__Assignment__
From the text on mothering three kids, list in order every sentence that contains the word "three", whether capitalized or not.

A year into this mom of three gig and I can tell you quite honestly that it is a lot of work. I’ve let regular hair washes for me slide and I just might put on the same pair of pants four days in a row but honestly at the end of the day I’m okay with that.

I never really had a fixed idea on how many kids I would have, all I knew is that I wanted kids and I liked babies. Two seemed like a good number, probably not more than four though. Here I am, seven and a half years after having my first baby and I’ve got three babies. Three. Amazing. Amazing.

Some days I feel like I’m some sort of parenting expert and have things sorted out just right. While other days I feel like I have no clue what to do and like I’m trying to constantly catch my breath and not lose my cool.

One thing I can count on is that there seems to be a constant movement of learning and just when I think I know what I’m doing, the kids grow and change and I start back at square one.

Photo by Alana Couch Photography

Photo by Alana Couch Photography

Mothering three little kids means that I am literally never bored. The days are filled with caring for basic needs and shuffling to and from activities and school that it’s difficult to remember to feel gratitude for being their mother. The busyness often gets in the way of appreciating my motherhood.

__Given data__
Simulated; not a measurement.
{"material": "amorphous Si₆₃Y₂₅Al₁₂ oxide", "nominal_atomic_percent": {"Al": 4.26, "O": 64.48, "Si": 22.38, "Y": 8.88}, "how_its_cells_were_made": "The learned potential PET-MAD-S 1.6 cooled 6 melts of about 100 atoms (starting temperature 3900 to 4200 K) at 85 to 92 K/ps, with its pressure corrected to DFT's, to 45% of their starting temperature, and then to 300 K in a few ps. VASP, in r²SCAN+rVV10 without spin, then relaxed each glass's atoms and volume at 0 K. Springs kept the hot anions from pairing. So fast a quench leaves more disorder than a real glass has, and the composition may really crystallise or unmix.", "cell": "Number 2 of 6. One cell's values scatter about the glass's.", "atoms_in_the_cell": {"Al": 3, "O": 64, "Si": 23, "Y": 9}, "structure": {"method": "A learned potential's quench, last relaxed in r²SCAN+rVV10 by our DFT code.", "cubic_cell_side_angstrom": 11.23, "positions_angstrom": {"Al": [[3.73, 2.12, 9.9], [5.18, 9.24, 10.05], [4.23, 2.41, 5.18]], "O": [[0.64, 4.93, 4.17], [1.22, 7.7, 0.05], [0.76, 7.72, 8.35], [5.96, 8.11, 11.12], [7.22, 3.54, 6.62], [4.25, 6.17, 5.35], [6.49, 3.68, 1.38], [5.51, 10.81, 10.67], [4.88, 10.21, 1.92], [11.11, 3.64, 6.39], [10.98, 1.96, 0.48], [8.79, 10.45, 5.1], [5.35, 2.39, 10.59], [8.79, 2.87, 10.41], [9.34, 0.58, 7.33], [10.47, 9.23, 3.67], [8.99, 5.39, 0.12], [2.4, 9.48, 1.38], [10.43, 8.79, 6.32], [2.68, 0.16, 3.25], [4.34, 5.82, 7.86], [9.02, 0.27, 10.67], [7.08, 0.99, 6.07], [3.03, 3.0, 4.1], [11.2, 5.71, 1.55], [3.45, 9.09, 3.78], [1.8, 8.3, 6.12], [7.47, 10.07, 1.08], [9.82, 9.2, 0.58], [8.41, 2.79, 4.44], [8.0, 9.25, 9.73], [0.99, 4.01, 10.38], [11.12, 6.27, 6.39], [0.24, 11.05, 5.44], [5.8, 2.5, 4.47], [9.23, 4.36, 2.54], [7.37, 4.58, 9.16], [2.26, 1.65, 10.6], [3.36, 10.16, 7.42], [9.88, 5.01, 9.0], [6.11, 6.25, 1.62], [1.72, 6.97, 2.9], [3.75, 3.75, 9.2], [4.44, 1.28, 8.49], [7.94, 7.34, 7.8], [7.42, 9.93, 7.26], [5.65, 8.62, 8.51], [9.2, 7.07, 2.22], [6.37, 8.16, 3.71], [9.08, 5.34, 5.08], [3.43, 8.85, 10.17], [4.52, 4.8, 2.86], [6.99, 4.94, 3.7], [6.31, 1.11, 1.47], [2.11, 4.37, 2.05], [4.08, 2.6, 1.6], [1.95, 1.12, 7.59], [2.6, 6.28, 9.54], [2.14, 5.04, 6.46], [3.86, 0.86, 5.89], [3.79, 7.27, 1.03], [11.0, 1.8, 9.37], [4.97, 5.66, 10.5], [4.39, 3.61, 6.51]], "Si": [[3.37, 10.16, 2.55], [3.38, 3.6, 2.68], [3.77, 5.12, 6.43], [0.39, 7.79, 6.78], [8.51, 4.37, 3.99], [8.64, 9.94, 11.05], [6.08, 4.83, 2.41], [10.36, 9.91, 5.13], [3.43, 0.55, 7.45], [9.84, 1.64, 10.57], [5.56, 2.43, 0.95], [2.69, 8.29, 0.29], [1.16, 5.49, 2.74], [0.63, 4.91, 5.81], [5.24, 6.81, 0.37], [6.01, 10.84, 0.95], [3.85, 5.33, 9.37], [8.18, 11.11, 6.51], [7.3, 8.7, 8.31], [8.74, 4.46, 10.01], [7.12, 2.46, 5.37], [9.56, 5.62, 1.63], [0.86, 2.45, 10.56]], "Y": [[2.38, 10.4, 5.21], [0.08, 8.26, 1.9], [5.93, 3.16, 8.32], [4.49, 7.23, 3.55], [11.19, 1.59, 7.05], [3.06, 8.06, 7.99], [8.65, 5.45, 7.16], [0.48, 6.04, 9.95], [8.11, 8.82, 3.02]]}}, "density": {"method": "The volume that VASP's r²SCAN+rVV10 gave after the learned potential's quench.", "known_error": "It was 4% from the measured density (root mean square) in 45 oxide glasses and dense films.", "g_per_cm3": 2.99}, "thermal_conductivity": {"method": "Calculated by the harmonic theory of Allen and Feldman, in r²SCAN+rVV10 without spin, by our plane-wave PAW DFT code. That relaxed the cell's atoms again at its volume, to 0.003 eV/Å, and found its force constants by perturbation theory, at 500 eV and Γ. They were interpolated to 4×4×4 wavevectors, with the long-ranged forces of the Born charges. A mode's diffusivity sums its couplings to the others by the heat flux, and we gave that sum's delta function a Gaussian's standard deviation of 1.4 meV, which is four spacings of the lower half of the modes. The modes have Bose–Einstein statistics, and the structure is frozen at every temperature. Anharmonicity, the long free paths of sound waves, any electrons' heat and a film's interfaces are left out.", "known_error": "It usually reads low, and it failed its check on films. For about 55 bulk oxide glasses at room temperature, it gave a median 0.8 of the measured value, and 0.65 to 1.1 for eight in ten. About a quarter of those were measured as diffusivities, which we multiplied by our own heat capacities. For 19 oxide and nitride films the median was 0.8 too, but that range was 0.5 to 1.6, and it predicted the changes between one laboratory's films no better than assuming none. In–Zn and In–Ga–Zn oxides read 0.45 to 0.75, and no oxide of Hf or Zr could be checked. Other temperatures are nearly unchecked, and the cold values can be much lower still, as Si₃N₄'s was at 100 K.", "cautions": ["Some of these results are doubtful; see the notes after them."], "at_300_k_w_per_m_k": 0.731, "along_x_y_and_z_at_300_k_w_per_m_k": [0.714, 0.759, 0.72], "by_temperature_w_per_m_k": {"100 K": 0.398, "150 K": 0.53, "200 K": 0.619, "250 K": 0.683, "300 K": 0.731, "400 K": 0.797, "500 K": 0.84, "600 K": 0.868}, "notes_on_the_results": {"cautions": ["In this cell, some interpolated modes away from Γ are imaginary, and are left out."]}}, "dielectric_response": {"method": "Perturbation theory in r²SCAN+rVV10 by our DFT code, on a shifted 2×2×2 mesh, with the ions' part from the harmonic modes at Γ. One soft mode can dominate that part in a cell.", "known_error": "These weren't themselves checked against measurements. In 356 oxide cells both constants were a median 2% above those of a method in VASP, whose static constant erred by about 25% against measured oxides. That one was 1.6 to 1.8 times too high for five of nine films with much La or Zr, and only 0.4 to 0.6 of the four highest measured constants, those of Nb₂O₅, SrTa₂O₆, LaLuO₃ and a bismuth borate.", "electronic_dielectric_constant": 2.57, "static_dielectric_constant": 7.74, "mean_born_charges_e": {"Al": 2.63, "O": -1.77, "Si": 3.19, "Y": 3.58}}, "run_times": ["r²SCAN+rVV10 relaxation, perturbation theory with a field and Allen–Feldman sums in our DFT code (99 atoms): 508 s on 16 vCPUs (AMD EPYC)."]}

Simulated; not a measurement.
{"formula": "Ca3Ag4", "space_group": "R-3", "property": "relaxed structure and formation energy", "method": {"name": "r²SCAN", "program": "dft", "known_error": "On alloys and other crystals with few anions or none in our tests, it missed measured formation enthalpies by 0.05 eV per atom and volumes by 1.5% on average. Its competing phases and elements may have used any of our builds. Put on one zero, their energies agreed within 0.13 meV per atom in nine of ten, but about one magnetic run in fifty ended in another state."}, "notes": ["A learned potential took the relaxation's first steps, and DFT finished it. No distortion of lower symmetry was looked for, except any that an order of spins or orbitals brings, so the crystal may be unstable against one.", "The hull is built from a list of measured and predicted phases of these elements, in the same method. Most of those were relaxed by a learned potential and then loosely by DFT, which in a few left the potential's cell as it was.", "In our tests the cohesive energies of 22 transition metals missed by 0.4 eV per atom on average, and a compound carries its elements' errors in proportion.", "The states at the Fermi level are averaged over about 0.1 eV.", "A label such as Ag1 counts that element's sites, in the structure's order.", "The formation energy is relative to fcc Ca and fcc Ag.", "Our list of phases has no other structure of this formula, so none was compared."], "structure": {"cell": {"a": 14.088, "c": 5.949}, "sites": [["Ca", "18f", 0.0462, 0.2102, 0.2367], ["Ag", "3a", 0, 0, 0], ["Ag", "3b", 0, 0, 0.5], ["Ag", "18f", 0.0571, 0.2811, 0.7276]], "relaxed_in": "r²SCAN", "before_relaxation": {"source": "a calculated one, made by putting other elements into a structure from the Materials Project or the Crystallography Open Database and relaxing it with the learned potential PET-OMat", "space_group": "R-3", "cell": {"a": 14.077, "c": 6.151}, "sites": [["Ca", "18f", 0.0445, 0.2108, 0.2339], ["Ag", "3a", 0, 0, 0], ["Ag", "3b", 0, 0, 0.5], ["Ag", "18f", 0.0557, 0.2768, 0.7223]]}}, "values": {"formation_energy_eV_per_atom": -0.264, "energy_above_hull_meV_per_atom": 32, "cohesive_energy_eV_per_atom": 2.8, "band_gap_eV": 0.0, "states_at_fermi_level_per_eV_per_atom": 0.41, "unenhanced_sommerfeld_coefficient_mJ_per_K2_per_mol_of_atoms": 0.98, "density_g_per_cm3": 5.38, "volume_Å3_per_atom": 24.34, "magnetic_order": "none", "dimensions_of_bonding": 3, "is_polar": false, "nearest_neighbours_Å": {"Ag–Ag": 2.95, "Ca–Ag": 2.97}, "neighbours": {"Ca": "9 Ag at 2.97 to 3.43 Å and 1 Ca at 3.62 Å", "Ag1": "2 Ag at 2.97 Å and 6 Ca at 3.04 Å", "Ag2": "2 Ag at 2.97 Å and 6 Ca at 3.12 Å", "Ag3": "3 Ag (1 at 2.95 and 2 at 3.05 Å) and 7 Ca at 2.97 to 3.43 Å"}, "lowest_mixture_of_other_formulas": [{"formula": "CaAg", "space_group": "Pnma", "share_of_atoms": 0.571, "formation_energy_eV_per_atom": -0.308, "structure_is_by_analogy": true}, {"formula": "CaAg2", "space_group": "Imma", "share_of_atoms": 0.429, "formation_energy_eV_per_atom": -0.28, "structure_is_from": "the Materials Project"}], "energy_above_that_mixture_meV_per_atom": 32}, "notes_on_the_results": {"notes": ["The CaAg in the mixture lies 2 meV per atom below a measured form, which is in space group Cmcm (COD 1509163).", "The relaxed crystal is itself among the listed phases, one built by analogy with a form of Ca₃Au₄.", "No lower state came from starting with parallel spins."]}, "run_times": {"relaxation_and_ground_state": ["The learned potential PET-MAD, first guess at the structure, which DFT may not use (14 atoms): 10 s on 4 vCPUs (Intel Xeon).", "r²SCAN single point, 3 runs (14 atoms): from 9 s (32 k-points, spin-polarised) to 28 s (320 k-points) on 4 vCPUs, summing to 52 s.", "r²SCAN single point, 2 runs (14 atoms, 112 k-points, light settings): 5 s and 7 s (spin-polarised) on 16 vCPUs (AMD EPYC).", "r²SCAN relaxation (14 atoms, 128 k-points, 4 steps): 21 s on 4 vCPUs (Intel Xeon 6975P-C).", "r²SCAN single point with band energies (14 atoms, 135 k-points, bands at 133 k-points): 14 s on 16 vCPUs (AMD EPYC).", "Together these used 12 vCPU-minutes."]}}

__Answer to this problem__
- A year into this mom of three gig and I can tell you quite honestly that it is a lot of work.
- Here I am, seven and a half years after having my first baby and I’ve got three babies.
- Three.
- Mothering three little kids means that I am literally never bored.